Sat May 20 07:47:05 UTC 2006

Brian Spilsbury dijo:
>> I hope I do not seem too picky. My point is the following: I do not like
>> the dispatch mechanism to be based on replacing functions and I want to
>> have the core lisp library available as directly callable C functions.
>>  The reason is efficiency: you do not want to go through the lisp
>> calling process for each character and at the same time you want the
>> functions in the core library to have all these standard functions
>> available for them.
>>
>> At the same time, Unicode prescribes that the 255 first characters are
>> for the Latin script. That would mean the effect of the lisp functions
>> should be predictable at least for base-char and base-string. That would
>> be really desirable because of performance issues: the core gives
>> predictable results on base strings and the case of base strings can be
>> optimized. But perhaps here I lay wrong with my assumption that base
>> strings are "easy".
>
> Unicode avoids the issue of language, delegating it to the application
> level. What I mean by script is 'a context for the interpretation of text
> attributes', which goes beyond unicode in that it incorporates
> language.

Yes, this I understand. But somehow Unicode already has a lot of
information about all recognized languages in their database. Properties
like downcase, uppercase or titlecase are there, as well as rules to
determine how to uppercase a character given its context in a string.

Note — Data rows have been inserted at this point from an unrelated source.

With HSEsol, we obtain for a nanosheet of trigonal chromium selenide bromide (space group P3m1) (3 layers) a total magnetic moment per atom of 1.00 μB/atom.
With hybrid DFT (HSE06), we obtain for the (10$\bar{1}$1) surface plane of hexagonal Co$_5$Ge$_3$ (space group P6$_3$/mcm) (7.4 Å film) a total magnetic moment per atom of 1.00 μB/atom.
Calculations on rhombohedral Ni$_2$Cu$_4$Al (space group R3m) with DFT (LDA) yield a total magnetic moment per atom of 0.03 μB/atom.
Calculations on triclinic FeCo$_2$Pd$_2$ (space group P$\bar{1}$) with SOGGA yield a total magnetic moment per atom of 1.37 μB/atom.
Calculations on a thin (100)-oriented layer of iron digermanide (about 9 Å thick, with Sn for the outermost Ge) with DFT (r2SCAN) yield a total magnetic moment per atom of 0.67 μB/atom.
With PBEsol+SOC, we obtain for tetragonal potassium manganese chloride (space group P4/mbm) (remark: not the ground state) a total magnetic moment per atom of 1.00 μB/atom.
With DFT-PBEsol, we obtain for the (10-10) surface of NiRhF6 (space group R-3) (5.7 Å film) a total magnetic moment per atom of 0.37 μB/atom.
Calculations on the (100) surface plane of orthorhombic Mg$_2$MnSe$_3$ (space group Imm2) (6.3 Å film) with hybrid DFT (HSE06) (remark: not the ground state) yield a total magnetic moment per atom of 0.83 μB/atom.
Calculations on the (10-10) surface of Mn2ZnC (space group P63/mmc) (12.2 Å film) with hybrid DFT (HSE06) yield a total magnetic moment per atom of 1.53 μB/atom.
Calculations on tetragonal CdCoOS (space group P4/nmm) with HISS yield a total magnetic moment per atom of 0.71 μB/atom.
Calculations on the (111) surface of CoPt3 (space group Pm-3m) (4.4 Å film) with DFT-PBEsol yield a total magnetic moment per atom of 0.74 μB/atom.
With hybrid DFT (HSE06), we obtain for a (0001) film of Ru2Co5 (about 14 Å thick ({111} on the underlying cubic axes), with Ir for the outermost Ru) a total magnetic moment per atom of 1.59 μB/atom.
Calculations on CuSiO3 (space group Pmma) with LDA+U (remark: not the ground state) yield a total magnetic moment per atom of 0.20 μB/atom.
Calculations on rhombohedral Ag$_2$RuBr$_6$ (space group R$\bar{3}$) with DFT (LDA) yield a total magnetic moment per atom of 0.22 μB/atom.
With DFT-PBEsol, we obtain for the (11$\bar{2}$0) surface plane of rhombohedral potassium hexafluoroosmate(V) (space group R$\bar{3}$) (7.5 Å film) a total magnetic moment per atom of 0.38 μB/atom.
With DFT-PBEsol, we obtain for orthorhombic CoNi$_3$Au$_2$Cu$_2$N$_2$ (space group Fmmm) a total magnetic moment per atom of 0.14 μB/atom.
With hybrid DFT (HSE06), we obtain for FeSeO4 (space group Pmn21) (remark: not the ground state) a total magnetic moment per atom of 0.67 μB/atom.
With hybrid DFT (HSE06), we obtain for monoclinic HfCrS$_2$Te$_2$ (space group P2/m) a total magnetic moment per atom of 0.44 μB/atom.
With HISS, we obtain for the (101) surface plane of tetragonal TiAu$_2$ (space group I4/mmm) (9.5 Å film) a total magnetic moment per atom of 0.49 μB/atom.
Calculations on the (100) surface plane of monoclinic Co$_4$Ni$_8$Cu (space group C2/m) (3.9 Å film) with DFT-PBEsol yield a total magnetic moment per atom of 1.03 μB/atom.
Calculations on Fe2Co3 (space group R-3m) with DFT-PBEsol (remark: not the ground state) yield a total magnetic moment per atom of 1.70 μB/atom.
With HISS, we obtain for the (11$\bar{2}$0) surface plane of rhombohedral AgCuF$_6$ (space group R$\bar{3}$) (13.1 Å film) a total magnetic moment per atom of 0.00 μB/atom.
With DFT (r2SCAN), we obtain for the (110) surface of Ir3Co4Pt (space group P4mm) (7.5 Å film) a total magnetic moment per atom of 1.34 μB/atom.
Calculations on the (110) surface plane of tetragonal Co$_3$Pt$_4$Cu (space group P4/mmm) (3.8 Å film) with DFT-PBEsol yield a total magnetic moment per atom of 0.99 μB/atom.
First-principles data

Formula; Symmetry; System; Method; Remark; Result
VSn2S6; R-3; ultrathin sheet, number of layers: 1; rVV10; -; energy of formation -0.5 eV per atom
Mn3Fe4; I4/mmm; (001) surface, 9.8 Å film; r²SCAN; -; "mean distance to the nearest neighbour 2.490 Å; distance between the film's outermost nuclei 9.087 Å; shortest distance between two atoms 2.442 Å"
V2Se3; P2_1/m; -; GGA-PBEsol; without LO-TO splitting; top optical phonon 361 cm⁻¹
YPtAg; Cmcm; (010) surface, 19.0 Å film; HSE; -; work function 2.6 eV
Sc6Bi3Te2S; C2/m; -; HISS+SOC; -; "density of states within about 0.4 eV of the Fermi level 0.430 states/eV per atom; energy of mixing from Sc2BiTe and Sc2BiS in the R-3m structure 14.79 meV/atom"
Ca2Pd4AlGe3; P-4m2; neutral Pd vacancy (site 3 of 3), 30-atom cell; HSE12; -; density of states within about 0.4 eV of the Fermi level 0.381 states/eV per atom
(101)-oriented FeRh3Al2 surface; P4/mmm; film 5.6 angstroms in thickness; PBEsol+DMFT; -; calculated band gap 0.0 eV
CaYAuSeTe2; Cmcm; gold-site mercury (Hg_Au), substituted fraction x = 1/6; GGA-PBEsol; -; "calculated widest gap near the Fermi level 0.340 eV; calculated gap between filled and empty levels 0.000 eV"
LaAuAs; P63/mmc; -; r²SCAN; -; density of states within about 0.4 eV of the Fermi level 0.625 states/eV per atom
TaRuRh2; Cmcm; -; GGA-PBEsol; -; "density of states within about 0.4 eV of the Fermi level 0.840 states/eV per atom; energy of mixing from TaRh3 and TaRu3 in the P63/mmc structure -4.410 meV/atom"
LaRuIn; P31m; neutral antisite indium on the ruthenium sublattice (In_Ru) (next to 6 In and 3 La), 27-atom supercell; r2SCAN+SOC; -; density of states within about 0.4 eV of the Fermi level 0.677 states/eV per atom
Ta2Se9; P-1; -; r2SCAN+D3(BJ); -; "lattice constant a 8.209 Å; lattice constant b 8.326 Å; lattice constant c 8.438 Å"
(100)-oriented PdCu3 surface; I4/mmm; film 7.4 angstroms in thickness; MEAM (force field); -; surface energy 1.5 J/m²
(11-20)-oriented TiIrGe surface; P-6m2; film 6.4 angstroms in thickness; optB88-vdW; doubtful: it includes the strain energy of another functional's geometry; surface energy 2.0 J/m²
Ni2V2O7; C2/m; S substituting for O (2-fold site), 1 in 21; GGA-PBEsol; -; "net spin moment of the cell 12 μB; largest spin moment on one atom 1.516 μB"
PdCoGe; P-62m; neutral Co-on-Ge antisite (next to 3 Co, 2 Ge and 6 Pd), 27-atom cell; r²SCAN; not the ground state; "density of states within about 0.4 eV of the Fermi level 0.520 states/eV per atom; spin polarisation near the Fermi level -61.32 %; net spin moment of the cell 16.53 μB; largest spin moment on one atom 2.118 μB"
DFT results

Task: estimate the r²SCAN+U result for the (1 1 2) surface of orthorhombic FeGaO<sub>3</sub>.
Answer: γ<sub>surf</sub> 1.40 J/m²

Task: estimate the r2SCAN result for the (0 1 0) surface of NbV<sub>2</sub>S in Cmcm, no. 63.
Answer: γ<sub>surf</sub> 1.90 J/m²

Task: estimate the r2SCAN result for the (0001) surface of Mn<sub>3</sub>CuGa<sub>2</sub> in P-3m1, no. 164.
Answer: γ<sub>surf</sub> 1.37 J/m²

Task: estimate the r2SCAN result for the (11-26) surface of Al<sub>6</sub>WO<sub>12</sub> in R-3, no. 148.
Answer: γ<sub>surf</sub> 1.66 J/m²

Task: estimate the r²SCAN+rVV10 result for the (421) surface of Bi2Mg8Te5 in C2.
Answer: γ<sub>surf</sub> 0.49 J/m²

Task: estimate the r2SCAN result for the (1 1 -2) surface of ScMoO<sub>4</sub>F in C2/c, no. 15.
Answer: γ<sub>surf</sub> 0.54 J/m²

Task: estimate the r2SCAN result for the (10-1) surface of MoMnC in P21/c.
Answer: γ<sub>surf</sub> 2.25 J/m²

Q: What does r²SCAN+rVV10 give for the (11-26) surface of Sb<sub>2</sub>Te<sub>2</sub>S in R-3m, no. 166 (remark: perhaps lowered by a distortion)?
A: The γ<sub>surf</sub> is 0.39 J/m².

Q: What does r2SCAN give for the (11-21) surface of Mg2SiO4 in P-3m1 (remark: perhaps lowered by a distortion)?
A: The γ<sub>surf</sub> is 1.70 J/m².

Task: estimate the r2SCAN result for the (1 1 2) surface of Mn<sub>4</sub>Ir<sub>3</sub>Ge in Pmmm, no. 47.
Answer: γ<sub>surf</sub> 1.68 J/m²

Task: estimate the r2SCAN result for the (0001) surface of ZnWN<sub>2</sub> in R3m, no. 160 (remark: may be polar).
Answer: γ<sub>surf</sub> 1.69 J/m²

Task: estimate the r2SCAN result for the (0 1 2) surface of TaIrSi in Pnma, no. 62.
Answer: γ<sub>surf</sub> 2.64 J/m²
DFT results

Crystal & Symmetry & Case & Theory & Volume [Å³ per atom] & lab value \\
\hline
Pb2ZrTiO6 & P4mm & under uniaxial strain of +0.75% in the [110] direction & DFT-PBE & 14.3 & - \\
monoclinic ZrO2 & P21/c & (010)-plane biaxial strain: -2.25% & PET-OMat-S (machine-learned potential) & 11.7 & unstrained ZrO2 (P21/c): volume 11.74 Å³/atom (diffraction) \\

SBCL uses this information, though it drops out some stuff, like
context-sensitive ordering, string normalizations and character upcasing
when the output involves more than one character (like ß -> SS in German)
-- all this information is just from skimming the code and might be wrong.

Then several functions in the Common Lisp core library require string
upcasing and downcasing, as well as some kind of ordering. The character
case is defined for the Latin alphabet and it must be there for symbols to
work properly, as they are internally uppercased. The order is defined in
terms of the character code, and it should be reproducible.

How would it be then to do the following:

1) Provide an implementation of char-<, char-up/downcase, string-< and
string-up/downcase which is SBCL compatible. The rules should be
documented and based on the unicode database.

2) Provide some macrology to create packages which encapsulate versions of
the previous functions for other languages or particular needs. Naming
should be something like SCRIPT.LANGUAGE and they should all inherit from
SCRIPT.ECL, which reexports the default versions.

3) The core routines will use SCRIPT.ECL. This means that the behavoir of
EQUALP, EQUALP hashtables and interning of symbols will be hardcoded. This
does not seem too disturbing -- correct me if I am wrong.

4) We need to have functions to convert to and from the locale. It is
worth investingating the issues with pathnames: the operating system might
assume some locale for the strings that open, write, mkdir, etc use.

5) Optionally, one might define SCRIPT.DYNAMIC, where the previous
functions have dispatching versions that go to the package named in a
global variable, like *UNICODE-SCRIPT*.

I try to think about multithreading issues, but I see none.

Juanjo